I. THE LAW OF RETALIATION., ADMINISTERED IN A JUDICIAL SPIRIT, WAS IN THE INTERESTS OF JUSTICE AND ORDER. Its principle is a sound one. The criminal is to get exactly what he gave. It is only in this way that the nature of a crime can be driven home to a rude and tyrannical nature. If he has been cruel to a neighbour, let him taste the effect himself of the same amount of cruelty. A man who victimizes his neighbours will cease doing so if he finds that he is to be victimized in exactly the same fashion by public law. In fact, he comes to consider his own case as bound up most intimately with his neighbours', and, instead of indulging in cruelty, he by his better conduct ensures his personal peace. And a distinct corollary of this law of retaliation is the penalty of murder (verses 17, 21). If a man deliberately puts his brother out of life, it is an injury which admits of no repair, and so death becomes its just penalty.

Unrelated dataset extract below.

Simulation summary

HISS predicts that TaNi4Ga(100) (C2/m) (8.5 Å thin film) (remark: doubtful: the k-mesh, or the interpolation on it, may be too coarse) has a work function of 4.74 eV. r2SCAN+D3(BJ) gives a neutral Ba vacancy in Ba4P2S (I41/amd) (28-atom cell, from the pure elements) a defect formation energy of 4.78 eV. mBEEF predicts that a Re substitutional on Mo in VMoSb4 (Cm) (1 of 6 replaced) (remark: doubtful: it includes the strain energy of another functional's geometry) has a substitution energy of 1.01 eV. r2SCAN gives quaternary Heusler MnRhCoSn (F-43m) a density of states within about 0.2 eV of the Fermi level of 0.311 states/eV per atom, a mean Fermi velocity of 6.564 10⁵ m/s, a spin polarisation near the Fermi level of 40.75 % and a largest spin moment on one atom of 3.789 μB. r2SCAN+SOC predicts that the (110) surface of Ir8In (I4/mmm) (11.6 Å film) has a work function of 5.46 eV. PBEsol predicts that Sc4C2F (R-3m) has a lowest optical phonon at the zone centre (negative if imaginary) of 50.98 cm⁻¹. PBEsol gives a Hf substitutional on Nb (site 2 of 2) in Ta3Nb2Mo2P7 (P3m1) (1 of 6 replaced) a substitution energy of -0.15 eV. HISS predicts that the (100) surface of ScPd7As2 (I4/mmm) (8.0 Å film) (remark: doubtful: it includes the strain energy of another functional's geometry) has a surface energy of 1.20 J/m2. PBEsol gives CeOBiS2(100) (P4/nmm) (6.0 Å thin film) (remark: doubtful) a density of states within about 0.2 eV of the Fermi level of 1.601 states/eV per atom. RS-DDH predicts that cooperite (PtS) has a computed widest gap near the Fermi level of 1.058 eV and a computed gap between filled and empty levels of 1.058 eV. Measurements on it find a band gap of 0.64 eV (tetragonal, B17, polycrystal, thermal gap, p-type). PBEsol predicts that Sn2GePb (C2/m) has a density of states within about 0.4 eV of the Fermi level of 0.201 states/eV per atom. PBEsol predicts that a Ge substitutional on N (6-fold site) in BaHfN2 (P4/nmm) (1 of 16 replaced) (remark: doubtful: the moment doesn't fit the electron count, so bands are partly filled on this k-mesh) has a net spin moment of the cell of 0.556 μB and a largest spin moment on one atom of 0.157 μB. SevenNet-l3i5+D3(BJ) (machine-learned potential) gives a sheet of AgSCO3F3 (R-3) (1 layer) a cleavage energy of 0.13 J/m2. r2SCAN gives a neutral In-on-Pd antisite in ErPd2In (Fm-3m) (32-atom cell) a spin polarisation near the Fermi level of -64.57 % and a largest spin moment on one atom of 2.867 μB. r2SCAN predicts that a neutral Ir-on-Hf antisite in ScHfIrRh (F-43m) (periodic cell with 32 atoms) has a mean outward shift of the defect site's first shell of neighbours of 0.102 Å and a largest shift of a host atom of 0.200 Å. r2SCAN+rVV10 gives a neutral missing Al atom (site 3 of 6) in Ru3CuAl6 (Amm2) (30-atom simulation cell, with respect to the elemental phases) a defect formation energy of 2.45 eV. PBEsol predicts that the (110) surface of ScRh4 (I4/m) (8.6 Å film) has a work function of 4.86 eV. LDA predicts that PtAlO4 (I41md) (remark: doubtful: the average over energy may be far from the value at the Fermi level itself, and can even change the other way) has a density of states within about 0.4 eV of the Fermi level of 0.446 states/eV per atom. rVV10 predicts that a two-dimensional crystal of PdN2O6 (P21/c) (1-layer slab) has an electron affinity of 5.65 eV. RS-DDH predicts that an In substitutional on Ni in Rb2CdNiF6 (Fm-3m) (1 of 4 replaced) (remark: not the ground state; doubtful: the moment doesn't fit the electron count, so bands are partly filled on this k-mesh) has a computed widest gap near the Fermi level of 5.658 eV, a computed gap between filled and empty levels of 0.000 eV, a net spin moment of the cell of 6 μB and a largest spin moment on one atom of 1.819 μB. r2SCAN gives NiTeS2(11-20) (R-3m) (5.1 Å thin film) a mean distance to the nearest neighbour of 2.300 Å, a distance between the film's outermost nuclei of 3.274 Å and a shortest distance between two atoms of 2.166 Å. r2SCAN gives CuSn2(100) (Pnma) (10.7 Å thin film) a density of states within about 0.2 eV of the Fermi level of 0.394 states/eV per atom. r2SCAN gives Fr2AlSb2 (C2/c) a lattice constant a of 10.88 Å, a lattice constant b of 15.86 Å and a lattice constant c of 7.129 Å. PBEsol predicts that a neutral missing Ni atom (next to 4 In and 8 Ni) in TaNi6In (P4/mmm) (32-atom simulation cell, with respect to the elemental phases) has a defect formation energy of 1.00 eV. PBEsol predicts that a neutral Ag-on-Cu antisite in L12 AgCu3 (Pm-3m) (32-atom cell, Ag-rich) has a defect formation energy of 0.31 eV. HSE06 gives the (110) surface of Fe2GeSi (P4/mmm) (7.9 Å film) a computed band gap of 0.00 eV. PBEsol gives a Ga substitutional on In (site 1 of 6) in In3N2As (P3m1) (1 of 18 replaced) a substitution energy of -0.98 eV. r2SCAN+D3(BJ) predicts that a two-dimensional crystal of WSnS4 (C2/m) (2-layer) has a work function of 6.03 eV. HISS+SOC predicts that ZrNiAuAl(10-10) (P-3m1) (3.7 Å thin film) has a density of states within about 0.2 eV of the Fermi level of 0.428 states/eV per atom. r2SCAN predicts that Pd3ZnIn2(101) (P4/mmm) (6.0 Å thin film) has a density of states within about 0.2 eV of the Fermi level of 0.438 states/eV per atom. r2SCAN gives CsGaP(100) (Immm) (3.8 Å thin film) a computed band gap of 1.74 eV. PBEsol predicts that ScMo2AlIn3 (Fmm2) has a bulk modulus of 128 GPa.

II. THE LAW OF RETALIATION IS IN ONE RESPECT A PREPARATION FOB THE GOLDEN RULE. For the golden rule runs parallel to it. It is, so to speak, its glorious issue. "Therefore all things whatsoever ye would that men should do to you, do ye even so to them: for this is the Law and the prophets" (Matthew 7:12). Yes, this very law of retaliation suggests to every thoughtful mind whether it would not be better to try the opposite plan, and do to others, not what we should be afraid they would do to us, but what we would like them to do to us. In other words, let us wisely win the good services of others, if we are to receive what we give, by doing all to them and. for them that we would welcome ourselves. And indeed, the reason why the golden rule does not prevail as widely as it might, is because immediate justice is not now executed as in the case of a law of retaliation it is. The return of kindness is often impeded by ingratitude, and men may do good to others for a long lifetime without receiving much thanks. But such an arrangement gives a field for faith and courage, such as a government of instantaneous justice could not secure. In truth, we should become mere mercenaries if the golden rule involved instantaneous returns. Now, however, we must rely on the wide range of providence, and believe that in the end it will prove wisest and best to have treated our neighbour as we would like to be treated ourselves.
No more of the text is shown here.